(Your goal) According to the article about the Frances Perkins exhibit, through what date is the exhibit open to the public?

Kheel Exhibit Honors Labor Champion “Ahead of Her Time”

Frances Perkins, who left her progressive mark on New York City, New York state, the nation and Cornell, will be celebrated in an exhibit opening Friday in the ILR School, where she served on the faculty until she died at age 85 in 1965.

Items from across her career, including eight years of teaching at ILR, have been curated by the Kheel Center for Labor-Management Documentation and Archives in Catherwood Library, part of Cornell University Library and located in the ILR School.

The “Frances Perkins and the New Deal” exhibit will be unveiled at an open house from 1 to 3 p.m. this Friday in the Catherwood lobby as part of Cornell Reunion Weekend. Kheel staff will be on hand to answer questions and host a mini version of Catherwood’s Cookie Day complete with a cookie-themed craft activity for children. 

Open to the public through Dec. 31, the exhibit features artifacts such as photographs, ILR teaching syllabi, audio clips from Perkins’ ILR lectures, a signed copy of her biography of President Franklin Roosevelt and the political cartoon credited with coining the “New Deal” moniker. Other items include a photo of Perkins describing to President John F. Kennedy, a fan, the enormous cockroaches she found when she moved into her U.S Department of Labor office.

(Data extract)
Calculated properties

With r2SCAN shifted to the HSE06 gap, we obtain for KHgAlF6 (space group P-31c) a refractive index at 589 nm (across c) of 1.47 and a refractive index at 589 nm (along c) of 1.42.

With r²SCAN, we obtain for Pt<sub>7</sub>Sr<sub>3</sub>B<sub>2</sub> (space group R-3m) an absorption of a small sphere in water (400 to 700 nm) of 21 μm²/μm³ and an absorption of a small sphere in water (700 to 1350 nm) of 3.9 μm²/μm³.

Calculations on CuRhTi<sub>4</sub> (space group P4/mmm) with r²SCAN yield a reflectance (450 nm) of 55 %, a reflectance (550 nm) of 63 %, a reflectance (633 nm) of 60 % and a reflectance (650 nm) of 60 %.

Calculations on MnS2 (space group P21/c) with r²SCAN yield an energy above hull of 237 meV/atom, a cohesive energy of 3.59 eV/atom and a density of 4.87 g/cm³. In the lab, MnS2 (Pa-3) shows a density of 3.46 g/cm³.

Calculations on MnSbSe4 (space group P2/m) with HSE yield a calculated band gap of 0.00 eV.

Calculations on ZrMn2Ge2 (space group I4/mmm) with r²SCAN yield a states at the Fermi level of 0.47 per eV per atom.

With r2SCAN+rVV10, we obtain for Pb<sub>9</sub>O<sub>4</sub>Br<sub>10</sub> (space group P4/n) a formation energy of -1.19 eV per atom.

Calculations on Zn<sub>5</sub>Ag<sub>4</sub>Ti (space group P4/mmm) with r²SCAN yield a wavelength (dip in reflectance) of 400 nm and a reflectance (dip in reflectance) of 54 %.

Calculations on Cu<sub>9</sub>CaSr<sub>2</sub> (space group R-3m) with r²SCAN yield a states at the Fermi level of 0.46 per eV per atom.

With r2SCAN+rVV10, we obtain for C<sub>20</sub>H<sub>30</sub>Br<sub>2</sub>Th (space group Fmm2) an electrons per atom (filled shells, Br 4p) of 5.4 and a band centre from the valence band top (filled shells, Br 4p) of -2.04 eV.

With r²SCAN, we obtain for InZr<sub>2</sub>Hf (space group P4/mmm) a shear modulus of 58.4 GPa, a Young's modulus of 147 GPa, a Poisson ratio of 0.26, a density of 8.97 g/cm³, a hydrostatic bulk modulus of 103 GPa and a universal anisotropy index of 0.72.

Calculations on BaSe2S (space group Cc) with r2SCAN+rVV10 yield an electrons per atom (filled shells, Ba 5p) of 6.0, a band centre from the valence band top (filled shells, Ba 5p) of -12.78 eV, an electrons per atom (filled shells, Se 4p) of 4.6, a band centre from the valence band top (filled shells, Se 4p) of -2.19 eV, an electrons per atom (filled shells, S 3p) of 4.4 and a band centre from the valence band top (filled shells, S 3p) of -3.40 eV.

Calculations on Cs<sub>2</sub>ClF (space group R-3m) with r2SCAN+rVV10 yield an electron density of states mass of 0.43 m_e, an effective density of conduction states at 300 K of 7.1e+18 per cm³, a distance to the next conduction band of 0.98 eV, a hole mass of 8.7 m_e, a hole density of states mass of 17 m_e and an effective density of valence states at 300 K of 1.7e+21 per cm³.

With r²SCAN, we obtain for Fe2MnAl (space group F-43m) a permittivity at 633 nm (ε1) of -0.74 and a permittivity at 633 nm (ε2) of 18.

Calculations on MgTe<sub>6</sub>O<sub>13</sub> (space group R-3) with r²SCAN yield an energy above hull of 1 meV/atom, a cohesive energy of 3.89 eV/atom, a density of 5.76 g/cm³ and a formation energy with spin-orbit coupling of -1.261 eV/atom. When it is measured, the formation enthalpy is -2526 kJ/mol, or -1.309 eV per atom (at 298 K, by acid-solution calorimetry).

Calculations on MoGaAl4 (space group Cmc21) with r²SCAN yield a mean Bader basin volume (Mo) of 23.1 Å³, a mean Bader basin volume (Ga) of 18.3 Å³ and a mean Bader basin volume (Al) of 12.6 Å³.

With r²SCAN, we obtain for Mg4Pd15Zn (space group P4/mmm) an interband ε2 (3 eV) of 10 and an interband ε2 (5 eV) of 4.5.

With r²SCAN, we obtain for Al<sub>2</sub>IrFe (space group I4/mmm) a calculated band gap with spin-orbit coupling of 0.00 eV.

With r2SCAN+rVV10, we obtain for NH<sub>5</sub>VO<sub>6</sub>P (space group Pca2<sub>1</sub>) a formation energy of -1.63 eV per atom.

Calculations on Sc<sub>3</sub>GeC (space group Pm-3m) with r²SCAN yield a permittivity at 633 nm (ε1) of 7.6 and a permittivity at 633 nm (ε2) of 15.

With r²SCAN, we obtain for PtRhMg<sub>2</sub> (space group P4/mmm) a states at the Fermi level per eV per atom of its element (Rh 4d) of 0.42 and a states at the Fermi level per eV per atom of its element (Pt 5d) of 0.24.

With r2SCAN+rVV10, we obtain for Nb<sub>3</sub>FeSe<sub>8</sub>S<sub>2</sub> (space group Pm) a states at the Fermi level per eV per atom of its element (Fe 3d) of 0.72, a states at the Fermi level per eV per atom of its element (Nb 4d) of 0.50, a states at the Fermi level per eV per atom of its element (Se 4p) of 0.18 and a states at the Fermi level per eV per atom of its element (S 3p) of 0.19.

With r²SCAN, we obtain for AuAg<sub>2</sub>Mg<sub>3</sub> (space group P-3m1) an absorption of a small sphere in water (400 to 700 nm) of 10 μm²/μm³ and an absorption of a small sphere in water (700 to 1350 nm) of 2.8 μm²/μm³.

With r²SCAN, we obtain for RbTa3O6(SeO3)2 (space group P-3m1) an electrons per atom (filled shells, Rb 4p) of 6.0, a band centre from the valence band top (filled shells, Rb 4p) of -8.29 eV, an electrons per atom (filled shells, Ta 5d) of 2.3, a band centre from the valence band top (filled shells, Ta 5d) of -3.77 eV, an electrons per atom (filled shells, Se 4p) of 2.1 and a band centre from the valence band top (filled shells, Se 4p) of -4.73 eV.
Computed values

Crystal	Symmetry	Case	Method	Remark	Result
indium gallium zinc oxide (InGaZnO4)	P2/m	Al on the Ga site next to an O vacancy defect, Ga and Zn ordered in rows, charge +2, C1 symmetry, local vibrational mode: the 4th highest of 4, mostly of atoms other than the defect's Al	r²SCAN	the structure may be metastable in r2SCAN; may lie within the host's longitudinal optical band	largest single-atom fractional contribution to the kinetic energy of the mode among 3 nearby oxygen atoms 0.43; mode kinetic energy fraction on O at 1.81 Å from the defect's Al 0.23; fractional contribution of a nearby oxygen atom to the kinetic energy of the mode (2nd highest of 3 such contributions) 0.10; normalised kinetic energy distribution (KED) weight of the O atom contributing 3rd most to the mode out of 3 nearby 0.08; fractional contribution of the defect's aluminum atom to the kinetic energy of the mode 0.05; mode kinetic energy fraction on O at 1.76 Å from the defect's Al 0.02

(Output of the task) The exhibit is open to the public through Dec. 31.